North American investments in the RAN continue their decline, and the “RAN dive in North America is not over,” Dell’Oro Group said. Following a “remarkable” 40%-50% increase between 2017 and 2021, global RAN revenues witnessed a second consecutive quarter of steep declines in 3Q, "primarily driven by reduced RAN investments in North America,” Dell’Oro said.
Stefan Pongratz, vice president-RAN market research, said declines here have been offset in other regions. “Helping to explain the more upbeat sentiment outside North America is the 5G ramp in India, taken together with positive trends in the Middle East and Africa region,” he said. Mobile broadband investments “remain fairly elevated relative to pre-5G levels in most of the advanced 5G markets even in the post-peak period, with the exception of North America,” he said.
Top RAN suppliers in the quarter included Huawei, Ericsson, Nokia, ZTE and Samsung.
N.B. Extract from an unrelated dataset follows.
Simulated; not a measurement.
{"molecule": "GaMe2(NEt2)", "what": "The cross section and rate for the ionisation of (diethylamido)dimethylgallium by electrons, with its polarisability, in the gas", "formula": "C6H16GaN", "ligands": {"Me": "methyl", "NEt2": "diethylamido"}, "about": "Each species is calculated as one molecule in vacuum, in its lowest form found. Molecules are chosen to fill series, and some have never been made.", "series": ["The ions of MMe2(NEt2), in the gas", "The ions of Ga(NEt2)X2, in the gas", "The ions of GaMe2X, in the gas", "The ions of GaMeₙ(NEt2), in the gas", "The ions of GaMe₃₋ₙ(NEt2)ₙ, in the gas"], "method": {"structure": "The lowest form found of the neutral, a singlet, from starts that the learned potential OrbMol-v2 proposed. It was relaxed in ωB97X-D3(BJ), in PySCF.", "cross_section": "The binary-encounter-Bethe (BEB) model of Kim and Rudd (Phys. Rev. A 50, 3954), a formula with no fitted constant, on the binding and kinetic energies of Hartree–Fock orbitals from PySCF 2.15.1. Those are in def2-TZVP. The highest level is moved to ωB97M-V's vertical ionisation energy, and the others keep Hartree–Fock's, which are often too deep. The rates depend strongly on those levels, so they're rougher than the peak. It's the total over all the ions that a collision gives, but leaves out excitation followed by autoionisation. Atoms beyond Ne have that basis uncontracted, and SBKJC core potentials, after Huo and Kim (Chem. Phys. Lett. 319, 576). Ionisation from those cores is left out.", "dipole_and_polarisability": "ωB97M-V without its VV10 term, in PySCF, with all electrons in x2c-TZVPPall and diffuse functions. The polarisability is the electronic part alone, from the dipole in small static fields."}, "checks_against_measurements": ["On 21 measured peak cross sections of main-group molecules (organics, etchants and a few radicals), BEB is off by a mean of 1.41 Å² (15.7%), which passes the limit of 20% that was set beforehand, as do its trends. It had no case like this one, so this counts as unchecked.", "The rates, and the cross sections away from the peak, aren't checked.", "On 16 measured polarisabilities (of hydrides, halides, three metallocenes and OsO4), ωB97M-V is off by a mean of 0.31 Å³ (3.6%), which passes the limit of 6% that was set beforehand, as do its trends. It had no case like this one, so this counts as unchecked."], "vertical_ionisation_energy_eV": {"ωB97M-V": 7.72, "PBE0-D3(BJ)": 7.56, "r²SCAN-D4": 7.5, "B2GP-PLYP-D3(BJ)": 7.73}, "Hartree–Fock_orbitals_[binding_eV,kinetic_eV,electrons]": [[9.0, 43.9, 2, "moved to the ionisation energy"], [10.5, 34.8, 2], [11.2, 42.7, 2], [12.8, 32.5, 2], [13.1, 29.7, 2], [13.7, 30.9, 4], [14.5, 26.9, 8], [14.8, 25.4, 2], [15.0, 32.5, 2], [15.5, 27.8, 4], [17.0, 28.8, 2], [17.8, 26.7, 2], [20.9, 38.8, 2], [23.0, 35.8, 2], [24.8, 37.9, 4], [25.8, 41.8, 2], [27.5, 36.7, 2], [30.7, 271.9, 2], [31.0, 347.2, 8], [32.3, 117.4, 2], [122.2, 166.7, 6], [178.1, 88.6, 2], [305.2, 435.9, 12], [422.2, 601.9, 2]], "BEB_cross_section_Å²": {"8 eV": 0.0529, "10 eV": 0.459, "12 eV": 1.07, "15 eV": 2.71, "20 eV": 7.58, "30 eV": 14.6, "50 eV": 20.6, "70 eV": 21.9, "100 eV": 21.4, "200 eV": 17.2, "500 eV": 10.2, "1000 eV": 6.29}, "its_peak": {"eV": 75, "Å²": 22.0}, "BEB_rate_coefficient_for_Maxwellian_electrons_m³_per_s": {"kT = 2 eV": {"value": 6.7e-16, "with_the_methods'_highest_and_lowest_ionisation_energies": [6.7e-16, 7.4e-16]}, "kT = 3 eV": {"value": 4.6e-15, "with_the_methods'_highest_and_lowest_ionisation_energies": [4.6e-15, 4.8e-15]}, "kT = 5 eV": {"value": 2.8e-14, "with_the_methods'_highest_and_lowest_ionisation_energies": [2.8e-14, 2.9e-14]}, "kT = 10 eV": {"value": 1.5e-13, "with_the_methods'_highest_and_lowest_ionisation_energies": [1.5e-13, 1.5e-13]}}, "in_ωB97M-V": {"dipole_moment_D": 0.02, "mean_polarisability_Å³": 17.0}, "atoms_in_ωB97X-D3(BJ)_Å": "Ga 0.000 0.000 0.000; C -1.046 -1.137 1.217; H -1.755 -1.767 0.656; H -1.616 -0.542 1.947; H -0.382 -1.816 1.777; C 0.231 1.951 0.086; H -0.203 2.376 1.004; H 1.297 2.225 0.049; H -0.259 2.435 -0.775; C 3.180 -0.240 -2.048; C 1.681 -0.148 -2.338; N 0.856 -0.857 -1.372; C 0.756 -2.294 -1.575; C -0.254 -2.692 -2.654; H 3.410 0.209 -1.069; H 3.522 -1.288 -2.024; H 3.768 0.287 -2.818; H 1.383 0.914 -2.347; H 1.480 -0.522 -3.360; H 0.466 -2.767 -0.622; H 1.748 -2.714 -1.828; H -0.007 -2.235 -3.625; H -0.278 -3.785 -2.793; H -1.266 -2.356 -2.374", "run_times": ["ωB97X-D3(BJ) relaxations of a neutral species, with its vibrations, and its single points in four functionals and with spin–orbit coupling, and its ions at that structure, its Hartree–Fock orbitals and its dipole in small fields, in PySCF (24 atoms): 1,025 s on 8 vCPUs (AMD EPYC)."]}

Ericsson and Nokia “are gaining revenue share outside of North America,” Dell’Oro found: “Worldwide RAN revenues excluding North America recorded a third consecutive quarter of growth,” but the market, “having peaked in 2021, is on track to decline in 2023 and 2024. While the pace of the decline is expected to moderate in 2024, conditions will remain challenging as the pendulum swings towards the negative in India.”